The Tesla “Master Plan Part Deux” published tonight by founder Elon Musk proposes numerous major projects, but perhaps the most far-reaching of them all is the plan to put solar panels on every house and a battery in every garage. And to do that, he not-so-subtly hints, Tesla and SolarCity will need to be more than friends.

“We need to combine and break down the barriers inherent to being separate companies,” Musk wrote. “That they are separate at all, despite similar origins and pursuit of the same overarching goal of sustainable energy, is largely an accident of history.”

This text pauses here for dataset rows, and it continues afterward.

First-principles data

ScZnGaAl (Pmmm); DFT-r2SCAN; quadrupole coupling size (Zn) 7.43 MHz; highest NQR line (Zn) 2.01 MHz; field gradient Vzz (Ga) 6.44 ×10²¹ V/m²; field gradient's asymmetry (Ga) 0.21; quadrupole coupling size (Ga) 26.6 MHz; highest NQR line (Ga) 13.4 MHz
triclinic silver lead thorium bromide (Ag2PbThBr8) (#2); r2SCAN+rVV10; quadrupole coupling size (Th) 1188 MHz; highest NQR line (Th) 326 MHz
monoclinic manganese vanadium sulfide (MnVS3) (#11); DFT-r2SCAN; quadrupole coupling size (V) 2.51 MHz; highest NQR line (V) 0.519 MHz
orthorhombic potassium europium zinc telluride (KEuZnTe3) (#63); r2SCAN+rVV10; quadrupole coupling size (Eu) 21.9 MHz; highest NQR line (Eu) 6.34 MHz; field gradient Vzz (Zn) -2.57 ×10²¹ V/m²; field gradient's asymmetry (Zn) 0.52; quadrupole coupling size (Zn) 7.58 MHz; highest NQR line (Zn) 2.17 MHz
trigonal Br3Cs3I6Sb2 (#164); r2SCAN+rVV10; quadrupole coupling size (I) 852 MHz; highest NQR line (I) 255 MHz; field gradient Vzz (Br) 27.7 ×10²¹ V/m²; field gradient's asymmetry (Br) 0.01; quadrupole coupling size (Br) 207 MHz; highest NQR line (Br) 103 MHz
tetragonal potassium silver manganese iodide (KAgMnI4) (#82); r2SCAN+U+rVV10; quadrupole coupling size (I) 300 MHz; highest NQR line (I) 81.2 MHz
tetragonal calcium palladium copper silicide (CaPdCuSi2) (#119); DFT-r2SCAN; quadrupole coupling size (Pd) 20.2 MHz; highest NQR line (Pd) 6.05 MHz; field gradient Vzz (Cu) 0.63 ×10²¹ V/m²; field gradient's asymmetry (Cu) 0.00; quadrupole coupling size (Cu) 3.36 MHz; highest NQR line (Cu) 1.68 MHz
RbCrOsO6 (P312); DFT-r2SCAN; quadrupole coupling size (Cr) 1.58 MHz; highest NQR line (Cr) 0.840 MHz; field gradient Vzz (O) 3.83 ×10²¹ V/m²; field gradient's asymmetry (O) 0.25; quadrupole coupling size (O) 2.37 MHz; highest NQR line (O) 0.703 MHz
LaRuRhGa2 (I-4m2); DFT-r2SCAN; quadrupole coupling size (Ru) 80.9 MHz; highest NQR line (Ru) 24.3 MHz; field gradient Vzz (Rh) 9.41 ×10²¹ V/m²; field gradient's asymmetry (Rh) 0.00; field gradient Vzz (Ga) -2.64 ×10²¹ V/m²; field gradient's asymmetry (Ga) 0.57
Y3Mg3PdCuAl (P-6); DFT-r2SCAN; quadrupole coupling size (Cu) 8.12 MHz; highest NQR line (Cu) 4.06 MHz; field gradient Vzz (Al) 1.29 ×10²¹ V/m²; field gradient's asymmetry (Al) 0.00; quadrupole coupling size (Al) 4.58 MHz; highest NQR line (Al) 1.37 MHz
O3-sodium cobalt oxide; r2SCAN+U; quadrupole coupling size (Co) 7.23 MHz; highest NQR line (Co) 1.55 MHz; field gradient Vzz (O) -3.07 ×10²¹ V/m²; field gradient's asymmetry (O) 0.00; quadrupole coupling size (O) 1.90 MHz; highest NQR line (O) 0.570 MHz
Hf4GeAs (P4/mcc); DFT-r2SCAN; quadrupole coupling size (Ge) 59.4 MHz; highest NQR line (Ge) 9.90 MHz; field gradient Vzz (As) 16.3 ×10²¹ V/m²; field gradient's asymmetry (As) 0.00; quadrupole coupling size (As) 122 MHz; highest NQR line (As) 61.1 MHz
tetragonal intermetallic Mg2HfPd3 (#123); DFT-r2SCAN; quadrupole coupling size (Hf) 211 MHz; highest NQR line (Hf) 45.1 MHz
monoclinic H2PSe2Tl (#12); r2SCAN+rVV10; quadrupole coupling size (H) 0.111 MHz; highest NQR line (H) 0.084 MHz
orthorhombic Cl9Nb2S4Tl5 (#71); r2SCAN+rVV10; quadrupole coupling size (S) 31.5 MHz; highest NQR line (S) 15.9 MHz
orthorhombic potassium scandium antimonide (K3ScSb2) (#72); r2SCAN+rVV10; quadrupole coupling size (Sb) 78.6 MHz; highest NQR line (Sb) 23.3 MHz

That rather overstates it, of course, and he largely undercuts that position with the next sentence, which implies that both companies are only just now arriving at a position to work with one another.

All the same, it’s clearly a plea to the shareholders and investors who are skeptical of the financial alchemy by which combining two debts will produce a profit. They may not see as far as Musk does, but his long-distance vision seems to blind him to the difficulties right under his nose. What he and the others at Tesla have built is remarkable, but he only sees it as the beginning of a much longer journey, and there are plenty of people who’d like to get off — or at least take a breather.

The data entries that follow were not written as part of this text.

Calculated properties

PET-OMAD-S (machine-learned potential) run on Ba2TiSnO6 (P4/mmm), -1.5% biaxial strain parallel to (110) finished: V/N = 13.0 Å³/atom
r2SCAN meta-GGA run on SrCaC2O6 (Pmc2_1), +2.25% biaxial strain parallel to (001) finished: V/N = 12.6 Å³/atom; vs expt.: unstrained SrCaC2O6 (Pmc21): volume 12.24 Å³/atom (diffraction)
GFN1-xTB (tight binding) run on Al4PAs3 (Cm), -2.25% biaxial strain parallel to (001) finished: V/N = 21.0 Å³/atom
DFT (PBEsol) run on Al4PAs2Sb (Pmm2), uniaxial strain ∥ [001]: -1% finished: V/N = 23.7 Å³/atom
PET-MAD-S 1.6 (machine-learned potential) run on LiAg2Al (P4/mmm), P4/mmm order with 67% unlike pairs finished: V/N = 15.6 Å³/atom; vs expt.: LiAg2Al (Fm-3m): volume 15.74 Å³/atom (diffraction)
rev-vdW-DF2 run on GeSi3C6 (R3m), at 0.5 GPa finished: V/N = 10.1 Å³/atom
DFT (PBEsol) run on hcp Al finished: V/N = 16.3 Å³/atom; vs expt.: Al (Fm-3m): volume 16.41 Å³/atom (diffraction)
DFT-LDA run on GeSi4C4Sn (Imm2), -1% biaxial strain parallel to (001) finished: V/N = 12.5 Å³/atom
r2SCAN meta-GGA run on NaBaZrBiO6 (P4/nmm), uniaxial strain ∥ [110]: -1.5% finished: V/N = 14.4 Å³/atom
DFT (PBE) run on ZrNbN2 (P4/mmm), +2.4% biaxial strain in the (001) plane finished: V/N = 11.9 Å³/atom
PET-MAD-S 1.6 (machine-learned potential) run on TiO2-II finished: V/N = 10.2 Å³/atom; vs expt.: TiO2 (P42/mnm): volume 10.41 Å³/atom (diffraction)
MACE-MPA-0 (machine-learned potential) run on GeSi3O8 (C2/m) finished: V/N = 8.5 Å³/atom
revPBE run on Na2LiBiO4 (P-6m2) finished: V/N = 15.3 Å³/atom
GFN1-xTB (tight binding) run on Ga3AlP3As (Cm), +1% biaxial strain parallel to (001) finished: V/N = 22.7 Å³/atom
DFT (PBEsol) run on Cu2ZnSnSe4 (I-42m), at a pressure of 8 GPa finished: V/N = 20.6 Å³/atom; vs expt.: Cu2ZnSnSe4 (I-42m) at ambient pressure: volume 22.93 Å³/atom (diffraction)
PBE+D3(BJ) run on Sn3SiS2Se6 (P-3m1) finished: V/N = 23.6 Å³/atom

Even the ones who share Musk’s faith must surely want a few more specifics when it comes to next steps. I mean, here’s his pitch:

“Create a smoothly integrated and beautiful solar-roof-with-battery product that just works, empowering the individual as their own utility, and then scale that throughout the world. One ordering experience, one installation, one service contact, one phone app.”

Sounds great, except each single aspect of that so-called plan is more than enough to fill any sane company’s plate! It’s an admirable goal, of course, and I don’t doubt the companies are capable of bringing it off in time. But it doesn’t make much of a case for the proposed acquisition — here, today. (Of course a more detailed plan has surely circulated internally, but if it were much more fleshed out than this, Musk is the type to say so.)

Not everyone moves at the speed of Musk, which is no doubt endlessly frustrating to him. But his numerous and glittering successes should comfort him in his frustration. It’s unlikely that anything he has built will go to waste (the Hyperloop, perhaps, but mostly because he didn’t build it), but he’ll need to do more than dream out loud if he wants Tesla’s weary backers to follow his lead.